# Delay Coordinate Embeddings with Python

In this article, I will describe what a delay coordinate embedding is and how to interpret one with the help of visuals generated by a python script given at the bottom.

# What is a Delay Coordinate Embedding?

A delay coordinate embedding is a form of state space reconstruction, where one dimensional sensor data, a sampling of the system state, is reconstructed in a higher dimensional space, with lag. This means that each value of the time series, x(t), is plotted against its value at x(t-T), x(t-2T), … in a higher dimensional embedding space. The generated space can serve as a useful model of a system’s state change dynamics, especially useful in chaotic complex systems, in which, the time series would be otherwise uninterpretable. This idea is largely based on Takens’s Theorem, a delay embedding theorem, where Floris Takens lays out the conditions under which a chaotic dynamical system can be reconstructed from a sequence of observations of the system’s state, rendering a topological diffeomorphism of its true dynamics[1].

**To do:**
Use the article on delay coordinate embeddings to answer these questions briefly.
(a) Where does the article say the python script is given?
(b) How many dimensions does the sensor data have before it is reconstructed?
(c) On whose theorem is the idea largely based?

**Data listing:**

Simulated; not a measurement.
{"material": "F-43m AlAs(110) on F-43m AgI(110)", "family": "junctions of semiconductors and insulators", "design": {"substrate": "AgI", "film": "AlAs", "fit": 1}, "method": "One abrupt interface between two stoichiometric slabs in vacuum, at 0 K, with the film strained to the substrate. Indices are on the axes of each space group's standard setting. Each crystal was relaxed beforehand in r²SCAN+rVV10 in VASP. The learned potential PET-MAD ranked its faces and endings, and with D3 chose the arrangement, and but for magnetic metals and some other magnets set the film's thinning and inner displacements and each slab's far face, which DFT holds as they are. r²SCAN+rVV10 in our DFT code (PAW, 480 eV, dipole correction) relaxed up to 6 Å on each side of the interface, and the same atoms of each slab alone, for up to three pairs of endings. The values are those of the pair with the highest work of separation less the cost of its two cuts, which is the potential's less what the bare slabs gain in DFT. Band edges are those of the unstrained bulk crystals in HSE06, plus any spin–orbit shift from r²SCAN in VASP, lined up by the atoms' potentials in each slab's middle, and followed to the interface along any field there.", "check_against_measurements": {"summary": "The valence offsets were compared with published measurements on 103 pairs, whatever face was measured, and the conduction offsets on 40, many of them derived from measured gaps. They were 0.91 and 0.93 eV off (root mean square). Half of the valence offsets were within 0.38 eV, but 19 missed by over 1 eV, and the worst by 3.9 eV. Sorted afterwards, those with a face that is said to be made neutral by a partly filled plane, or with a warning of a field, did no better than predicting no change, and those with a gap of over 6 eV were about 1.2 eV off. The work and the dipole are unchecked. About a fifth of the library was added after this comparison: most of its magnets, ordered alloys and semimetals, every crystal of over 24 atoms, and those with Pr, Nd or a noble gas.", "properties": {"valence offset": {"bar": "missed, with a mean error in a change of 0.92 eV, against a bar of 0.35 and 1.76 for predicting no change", "least_change_taken_as_resolved": "0.95 eV"}, "conduction offset": {"bar": "missed, with a mean error in a change of 0.70 eV, against a bar of 0.35 and 1.42 for predicting no change", "least_change_taken_as_resolved": "0.95 eV"}}}, "known_limit": "Our DFT code often warns that a k-mesh, which is shifted off Γ, lacks the crystal's symmetry. For 107 bulk crystals with that warning, the HSE06 gaps were within 0.1 eV of VASP's. Its effect on the slabs is untested.", "warnings": ["Nothing tests how far the two crystals would react in time, or whether this interface could be grown. Other faces, endings or oxygen contents can give very different values."], "caution": "Some of these results are doubtful; see the notes after them.", "substrate": {"formula": "AgI", "space_group": "F-43m", "lattice_lengths_A": [6.512, 6.512, 6.512], "face": "(110)", "cells_in_the_ending": 1, "outer_planes_before_relaxing": "AgI, AgI at 2.3 Å", "on_the_relaxed_bare_face": "each element's outermost atom lies at a depth of 0.0 Å for I and 1.3 Å for Ag", "hse06_gap_eV": 2.28, "r2scan_rvv10_gap_without_spin_orbit_coupling_eV": 1.75, "spin_orbit_coupling_included": true, "bare_ionisation_energy_eV": 6.18, "bare_electron_affinity_eV": 3.9}, "film": {"formula": "AlAs", "space_group": "F-43m", "lattice_lengths_A": [5.667, 5.667, 5.667], "face": "(110)", "cells_in_the_ending": 1, "outer_planes_before_relaxing": "AlAs, AlAs at 2.0 Å", "on_the_relaxed_bare_face": "each element's outermost atom lies at a depth of 0.0 Å for As and 0.7 Å for Al", "note": "The lattice lengths are the unstrained crystal's, and the bare levels the strained film's.", "hse06_gap_eV": 1.98, "r2scan_rvv10_gap_without_spin_orbit_coupling_eV": 1.76, "spin_orbit_coupling_included": true, "bare_ionisation_energy_eV": 5.74, "bare_electron_affinity_eV": 3.76}, "fit": "4 cells of AlAs(110) on 3 of AgI(110), with [1-10] along [1-1-2], in 90.0 Å² and 120 atoms; the film is strained by −0.5% and −0.5% in the plane and +0.3% along its normal", "values": {"valence_offset_eV": 0.04, "conduction_offset_eV": -0.26, "work_of_separation_J_per_m2": 0.56, "shortest_distance_across_A": 2.49, "interface_dipole_eV": -0.4, "alignment": "between types I and II, as the two valence edges are nearly level"}, "standard_errors": {}, "definitions": {"valence_offset_eV": "The film's valence edge less the substrate's.", "conduction_offset_eV": "The film's conduction edge less the substrate's.", "work_of_separation_J_per_m2": "The energy to part the interface into two relaxed slabs, with the film still strained.", "shortest_distance_across_A": "The shortest distance between an atom of the substrate and one of the film.", "interface_dipole_eV": "How far joining raises the film's levels against the substrate's, from where a common vacuum level puts them."}, "search": ["the learned potential PET-MAD, with D3's dispersion, relaxed 32 placings, and has a work of separation of 0.46 J/m² for this one", "AgI ends, before relaxing and in one cell of its face, in AgI, AgI at 2.3 Å", "AlAs ends, before relaxing and in one cell of its face, in AlAs, AlAs at 2.0 Å"], "other_endings": [], "bonding": "shortest distance across 2.49 Å (As–Ag, the film's atom first); contacts within 1.17 times their covalent radii and 0.7 Å of both atoms' shortest: As–Ag 4.4 per nm² at 2.49–2.55 Å, Al–I 3.3 per nm² at 2.60–2.68 Å", "structure": {"cell_A": [[4.605, 6.512, 0.0], [-9.21, 6.512, 0.0], [0.0, 0.0, 48.0]], "symbols": "Ag I Ag I Ag I Ag I Ag I Ag I Ag I Ag I Ag I Ag I Ag I Ag I Ag I Ag I Ag I Ag I Ag I Ag I Ag I Ag I Ag I Ag I Ag I Ag I Al As Al As Al As Al As Al As Al As Al As Al As Al As Al As Al As Al As Al As Al As Al As Al As Al As Al As Al As Al As Al As Al As Al As Al As Al As Al As Al As Al As Al As Al As Al As Al As Al As Al As Al As Al As", "substrate_atoms": 48, "positions_from_the_learned_potential_A": [[-2.74, 9.07, 8.09], [-5.0, 8.23, 6.76], [-4.33, 6.71, 8.99], [-6.73, 5.03, 9.27], [-2.3, 9.77, 11.47], [-4.6, 8.14, 11.47], [-4.6, 6.51, 13.77], [-2.3, 11.4, 13.77], [-2.3, 9.77, 16.07], [-4.6, 8.14, 16.07], [-4.6, 6.51, 18.37], [-2.3, 11.4, 18.37], [-2.43, 10.19, 21.17], [-3.94, 7.82, 20.69], [-5.65, 6.99, 22.96], [-3.66, 12.32, 22.72], [-7.34, 9.07, 8.09], [-0.4, 1.72, 6.76], [-8.94, 6.71, 8.99], [2.48, 5.03, 9.27], [2.3, 3.26, 11.47], [0.0, 1.63, 11.47], [0.0, 0.0, 13.77], [2.3, 4.88, 13.77], [2.3, 3.26, 16.07], [0.0, 1.63, 16.07], [0.0, 0.0, 18.37], [2.3, 4.88, 18.37], [-6.36, 8.77, 19.55], [-0.05, 2.17, 20.07], [-0.94, 2.01, 22.67], [-6.42, 9.69, 22.65], [-2.74, 2.56, 8.09], [-0.4, 8.23, 6.76], [0.27, 6.71, 8.99], [-2.12, 5.03, 9.27], [-2.3, 3.26, 11.47], [-0.0, 8.14, 11.47], [0.0, 6.51, 13.77], [-2.3, 4.88, 13.77], [-2.3, 3.26, 16.07], [-0.0, 8.14, 16.07], [0.0, 6.51, 18.37], [-2.3, 4.88, 18.37], [-2.43, 3.75, 20.97], [0.09, 8.46, 20.77], [1.14, 7.09, 22.98], [-1.43, 5.51, 22.89], [-0.48, 10.04, 40.55], [-0.27, 2.57, 41.24], [-1.26, 3.27, 39.11], [1.03, 8.98, 38.99], [-0.14, 9.8, 36.98], [-0.15, 2.48, 37.03], [-1.28, 3.28, 35.0], [1.02, 8.98, 35.0], [-0.12, 9.79, 32.99], [-0.13, 2.47, 32.99], [-1.28, 3.28, 30.98], [1.02, 8.98, 30.98], [-0.18, 9.83, 29.03], [-0.12, 2.45, 28.97], [-1.31, 3.28, 26.99], [0.99, 9.01, 27.05], [-0.49, 9.92, 25.39], [-0.2, 2.45, 25.03], [4.13, 6.79, 40.55], [-4.88, 5.82, 41.24], [-5.87, 6.53, 39.11], [-3.57, 12.23, 38.99], [4.47, 6.54, 36.98], [-4.76, 5.74, 37.03], [-5.88, 6.53, 35.0], [-3.58, 12.23, 35.0], [4.48, 6.53, 32.99], [-4.73, 5.72, 32.99], [-5.88, 6.53, 30.98], [-3.58, 12.23, 30.98], [4.5, 6.51, 28.96], [-4.74, 5.76, 28.96], [-5.86, 6.56, 26.92], [-3.51, 12.15, 27.0], [4.47, 6.56, 25.15], [-4.73, 5.73, 24.92], [-2.78, 6.79, 40.55], [2.03, 5.82, 41.24], [1.04, 6.53, 39.11], [-1.27, 5.72, 38.99], [-2.44, 6.54, 36.98], [2.15, 5.74, 37.03], [1.03, 6.53, 35.0], [-1.28, 5.72, 35.0], [-2.43, 6.53, 32.99], [2.17, 5.72, 32.99], [1.03, 6.53, 30.98], [-1.28, 5.72, 30.98], [-2.43, 6.54, 28.99], [2.19, 5.72, 28.99], [1.03, 6.58, 27.03], [-1.25, 5.72, 27.01], [-2.48, 6.59, 25.12], [2.13, 5.93, 24.98], [1.82, 3.53, 40.55], [-2.57, 9.08, 41.24], [-3.56, 9.78, 39.11], [-5.88, 8.98, 38.99], [2.17, 3.29, 36.98], [-2.45, 9.0, 37.03], [-3.58, 9.79, 35.0], [-5.88, 8.98, 35.0], [2.18, 3.28, 32.99], [-2.43, 8.98, 32.99], [-3.58, 9.79, 30.98], [-5.88, 8.98, 30.98], [2.2, 3.27, 28.94], [-2.46, 8.98, 28.95], [-3.53, 9.7, 26.82], [-5.89, 9.02, 26.88], [1.97, 3.5, 25.06], [-2.54, 8.98, 24.66]], "relaxed_positions_A": [[-2.74, 9.07, 8.09], [-5.0, 8.23, 6.76], [-4.33, 6.71, 8.99], [-6.73, 5.03, 9.27], [-2.3, 9.77, 11.47], [-4.6, 8.14, 11.47], [-4.6, 6.51, 13.77], [-2.3, 11.4, 13.77], [-2.3, 9.77, 16.07], [-4.6, 8.14, 16.07], [-4.6, 6.51, 18.37], [-2.3, 11.4, 18.37], [-3.66, 9.62, 22.96], [-3.87, 8.03, 20.55], [-5.4, 7.03, 22.81], [-3.6, 12.46, 22.77], [-7.34, 9.07, 8.09], [-0.4, 1.72, 6.76], [-8.94, 6.71, 8.99], [2.48, 5.03, 9.27], [2.3, 3.26, 11.47], [0.0, 1.63, 11.47], [0.0, 0.0, 13.77], [2.3, 4.88, 13.77], [2.3, 3.26, 16.07], [0.0, 1.63, 16.07], [0.0, 0.0, 18.37], [2.3, 4.88, 18.37], [-6.44, 8.69, 19.47], [-0.08, 2.16, 20.1], [-1.08, 2.23, 22.7], [-6.54, 9.74, 22.6], [-2.74, 2.56, 8.09], [-0.4, 8.23, 6.76], [0.27, 6.71, 8.99], [-2.12, 5.03, 9.27], [-2.3, 3.26, 11.47], [0.0, 8.14, 11.47], [0.0, 6.51, 13.77], [-2.3, 4.88, 13.77], [-2.3, 3.26, 16.07], [0.0, 8.14, 16.07], [0.0, 6.51, 18.37], [-2.3, 4.88, 18.37], [-2.64, 3.89, 20.98], [0.23, 8.3, 20.79], [1.25, 7.01, 22.98], [-1.44, 5.52, 22.88], [-0.42, 10.04, 40.63], [-0.22, 2.57, 41.33], [-1.21, 3.27, 39.2], [1.08, 8.98, 39.08], [-0.08, 9.8, 37.07], [-0.1, 2.49, 37.11], [-1.22, 3.28, 35.08], [1.08, 8.98, 35.08], [-0.07, 9.79, 33.07], [-0.07, 2.47, 33.07], [-1.22, 3.28, 31.06], [1.08, 8.98, 31.06], [-0.12, 9.84, 29.1], [-0.06, 2.44, 29.07], [-1.22, 3.25, 27.08], [1.07, 9.01, 27.13], [-0.31, 9.95, 25.4], [-0.18, 2.48, 25.06], [4.18, 6.79, 40.63], [-4.82, 5.83, 41.33], [-5.81, 6.53, 39.2], [-3.52, 12.23, 39.08], [4.52, 6.55, 37.07], [-4.7, 5.74, 37.11], [-5.83, 6.53, 35.08], [-3.53, 12.24, 35.08], [4.53, 6.53, 33.07], [-4.68, 5.73, 33.07], [-5.83, 6.53, 31.06], [-3.53, 12.24, 31.06], [4.55, 6.51, 29.04], [-4.7, 5.77, 29.03], [-5.82, 6.55, 26.97], [-3.49, 12.17, 27.04], [4.54, 6.6, 25.14], [-4.72, 5.77, 24.92], [-2.73, 6.79, 40.63], [2.09, 5.83, 41.33], [1.09, 6.53, 39.2], [-1.22, 5.72, 39.08], [-2.39, 6.55, 37.07], [2.21, 5.74, 37.11], [1.08, 6.53, 35.08], [-1.23, 5.73, 35.08], [-2.37, 6.53, 33.07], [2.23, 5.73, 33.07], [1.08, 6.53, 31.06], [-1.23, 5.73, 31.06], [-2.38, 6.54, 29.07], [2.24, 5.72, 29.06], [1.1, 6.58, 27.07], [-1.18, 5.69, 27.11], [-2.42, 6.44, 25.18], [2.2, 5.93, 25.03], [1.88, 3.53, 40.63], [-2.52, 9.08, 41.33], [-3.51, 9.79, 39.2], [-5.82, 8.98, 39.08], [2.22, 3.29, 37.07], [-2.4, 9.0, 37.11], [-3.52, 9.79, 35.08], [-5.83, 8.98, 35.08], [2.23, 3.28, 33.07], [-2.38, 8.98, 33.07], [-3.52, 9.79, 31.06], [-5.83, 8.98, 31.06], [2.26, 3.26, 29.02], [-2.4, 8.98, 29.05], [-3.5, 9.73, 26.97], [-5.85, 9.02, 26.93], [2.01, 3.5, 25.11], [-2.37, 8.86, 24.95]], "largest_force_eV_per_A": 0.077}, "notes_on_the_results": {"warnings": ["The joined cell has rearranged, moving an atom of Ag in AgI by 2.7 Å, and another search could end elsewhere.", "Alone, the slab of AgI has rearranged, moving an atom of Ag by 1.5 Å. Its bare levels are that slab's, and the work is measured against it."]}, "run_times": ["structure search with the learned potential PET-MAD and D3 (120 atoms): 261 s on 16 vCPUs (AMD EPYC).", "r²SCAN+rVV10 potentials and edges of a bulk crystal in our DFT code, 2 runs (2 atoms): 4 to 6 s each on 16 vCPUs (AMD EPYC).", "HSE06 band edges of a bulk crystal in our DFT code, 2 runs (2 atoms): 6 to 8 s each on 16 vCPUs (AMD EPYC).", "r²SCAN+rVV10 relaxation of a slab in our DFT code, 3 runs (48 to 120 atoms): 68 to 654 s each on 16 vCPUs (AMD EPYC).", "r²SCAN+rVV10 single point of a slab in our DFT code, 3 runs (48 to 120 atoms): 37 to 169 s each on 16 vCPUs (AMD EPYC)."]}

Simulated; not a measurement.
{"formula": "In3GaO6", "space_group": "Ia-3", "property": "core-level shift in X-ray photoemission", "of": {"line": "Ga 2p", "reference": "gallium, in space group 64"}, "method": {"name": "r²SCAN without spin–orbit coupling, with a core electron taken out of one atom in a supercell of 40 atoms, and the valence electrons relaxed (ΔSCF). Our own script subtracts the reference crystal's result", "program": "VASP 6.6.1, with our DFT code and pydefect 0.10.1 for a charged supercell's images", "known_error": "In our tests on 16 lines of oxides with a gap, 11 shifts were 0.4 to 1.5 eV above the measured ones, by 1.1 on average, and the others, which were Ti's and those of the narrow-gap Bi₂O₂Se, were up to 0.8 below them."}, "notes": ["The hole leaves the supercell charged. The screening part includes a correction of +0.62 eV for its periodic images, with the electrons' permittivity of 4.3 that our DFT code gives in r²SCAN.", "Counted from the valence band's top, as the known error's measurements of such crystals are too, a shift tells as much of that top as of the atom's charge. Counted from the Fermi level, as most spectra are, the line would lie higher by up to that top's real distance from the conduction band. The top is r²SCAN's, whose error differs between kinds of state, so a small shift between two crystals with unlike tops may be the functional's.", "A positive shift is a higher binding energy than the reference's. The initial-state part is from the level's depth in the ground state, and the screening part is positive where the hole is screened less well than in the reference. Satellites, vibrations and surfaces are left out.", "The level's depth is from the crystal's own cell, and the screening part from two runs of the supercell with the same settings, with the hole and without. There the hole's atom is a species of its own, and the others may have softer PAW files.", "The reference was calculated at its measured structure.", "The remaining notes are on the crystal's structure and ground state.", "The gap of an oxide of Zn, Cd, In or tetravalent Sn in r²SCAN is often half the real one."], "caution": "The crystal's structure or ground state is in some doubt; see the notes after the results.", "values": {"binding_energy_from_the_valence_band_top_eV": 1115.41, "binding_energy_shift_eV": -0.99, "initial_state_part_eV": -3.03, "screening_part_eV": 2.04, "counted_from": "the valence band's top", "reference_counted_from": "the Fermi level"}, "structure": {"cell": {"a": 9.935}, "sites": [["In", "24d", 0.2864, 0, 0.25], ["Ga", "8a", 0, 0, 0], ["O", "48e", 0.0868, 0.1331, 0.6291]], "relaxed_in": "r²SCAN", "starting_structure": "an ordered model of a disordered alloy, made by putting other elements into a structure from the Materials Project or the Crystallography Open Database and relaxing it with the learned potential PET-OMat"}, "ground_state": {"method": "r²SCAN", "program": "our DFT code", "energy_above_hull_meV_per_atom": 39, "magnetic_order": "none"}, "notes_on_the_results": {"notes": ["The remaining notes are on the crystal's structure and ground state.", "Another structure of this formula, one from Alexandria in space group R-3, lies 19 meV per atom below the crystal."]}, "run_times": {"this_property": ["Our DFT code, r²SCAN DFPT permittivity and Born charges with their ground state (40 atoms, 32 k-points, further k-points of its own for the field's response): 67 s on 16 vCPUs (AMD EPYC).", "pydefect, image-charge correction: 3 s on 4 vCPUs (AMD EPYC).", "Its runs, timed or not, include those on its reference."]}}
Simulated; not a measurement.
{"formula": "RbTlFe2Br8", "space_group": "P-1", "property": "magnetic ground state among collinear orders", "method": {"name": "r²SCAN+U+rVV10 (U = 2.5 eV on Fe)", "program": "dft", "known_error": "On oxides and halides with a U in our tests, it told rightly whether a magnet has a net moment or is an antiferromagnet in 158 of 184, missed measured ordered moments by 0.3 μB on average, and gave an order to 10 of 11 that really have none. Its competing phases and elements may have used any of our builds. Put on one zero, their energies agreed within 0.13 meV per atom in nine of ten, but about one magnetic run in fifty ended in another state."}, "notes": ["The moments are spins alone, and a site's is that within a sphere whose radius is about 0.4 of its atom's shortest bond.", "A label such as Br3 counts that element's sites, in the structure's order.", "The values with spin–orbit coupling rest on a further run, with no atom moved and the spins started along c. All the others leave it out.", "In our tests on five chlorides and bromides, the gap in r²SCAN with a U was up to 1.5 eV too narrow."], "caution": "Some of these results are doubtful; see the notes after them.", "structure": {"cell": {"a": 6.22, "b": 6.567, "c": 11.11, "alpha": 89.44, "beta": 88.86, "gamma": 71.12}, "sites": [["Rb", "1a", 0, 0, 0], ["Tl", "1b", 0, 0, 0.5], ["Fe", "2i", 0.4781, 0.4177, 0.2554], ["Br", "2i", 0.1305, 0.6293, 0.7437], ["Br", "2i", 0.2724, 0.7891, 0.2543], ["Br", "2i", 0.3998, 0.2631, 0.4355], ["Br", "2i", 0.4111, 0.2618, 0.0759]], "relaxed_in": "r²SCAN+U+rVV10 (U = 2.5 eV on Fe)", "starting_structure": "a calculated one from the Alexandria database"}, "values": {"magnetic_order": "antiferromagnetic", "kind_of_order_is_decided_in_this_method": true, "net_moment_μB_per_formula_unit": 0.0, "site_moments_μB": {"Fe": [3.89, -3.89], "Br3": [0.13, -0.13], "Br4": [0.13, -0.13], "Br1": [0.13, -0.13], "Br2": [0.12, -0.12]}, "with_spin_orbit": {"sizes_of_spin_moments_μB": {"Fe": 3.88}}, "without_it_on_the_same_k_points": {"sizes_of_spin_moments_μB": {"Fe": 3.89}}, "list_of_orders_from_another_structure_or_filling": [{"order": "the ground state's order (spins opposed in none of the Fe–Fe pairs at 5.56 Å, none at 5.76 Å and half at 6.40 Å)", "energy_meV_per_magnetic_atom": -6.1}, {"order": "spins opposed in all of the Fe–Fe pairs at 5.56 Å, none at 5.76 Å and none at 6.40 Å", "energy_meV_per_magnetic_atom": -0.9}, {"order": "spins opposed in all of the Fe–Fe pairs at 5.56 Å, all at 5.76 Å and none at 6.40 Å", "energy_meV_per_magnetic_atom": -0.9}, {"order": "spins opposed in none of the Fe–Fe pairs at 5.56 Å, none at 5.76 Å and all at 6.40 Å", "energy_meV_per_magnetic_atom": -0.5}, {"order": "parallel spins", "energy_meV_per_magnetic_atom": 0}]}, "ground_state": {"method": "r²SCAN+U+rVV10", "program": "dft", "energy_above_hull_meV_per_atom": 37}, "notes_on_the_results": {"notes": ["By their coarse meshes of k-points, the list's energies can be several meV off.", "The runs in the list of orders had another structure, spin state or filling of the orbitals than the ground state, so their energies don't measure the coupling of its spins.", "The crystal's relaxation began in space group C2/m with 12 atoms in the primitive cell, and didn't keep that symmetry.", "Spins are parallel out to 6.22 Å, and opposed in all of the Fe–Fe pairs at 6.57 Å and in all at 7.44 Å. The spins form alternating (2 −1 0) layers, 2.4 Å apart.", "This is the lowest state found from 25 collinear starts. The list's distances and energies, per Fe, are from rougher runs with fewer k-points, on one structure from earlier in the search, far from the final one. With the two compared states relaxed and with the full k-points, this state lies 7.8 meV per Fe below parallel spins. The list leaves out further states, from −0.2 up.", "Parallel spins gain 27 meV per Fe by a distortion that changes the crystal's symmetry, to which an opposed order led, and the comparison allows for that."]}}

**Answer to the exercise:**
(a) It is given at the bottom of the article.
(b) The sensor data has one dimension.
(c) The idea is largely based on Takens's Theorem, by Floris Takens.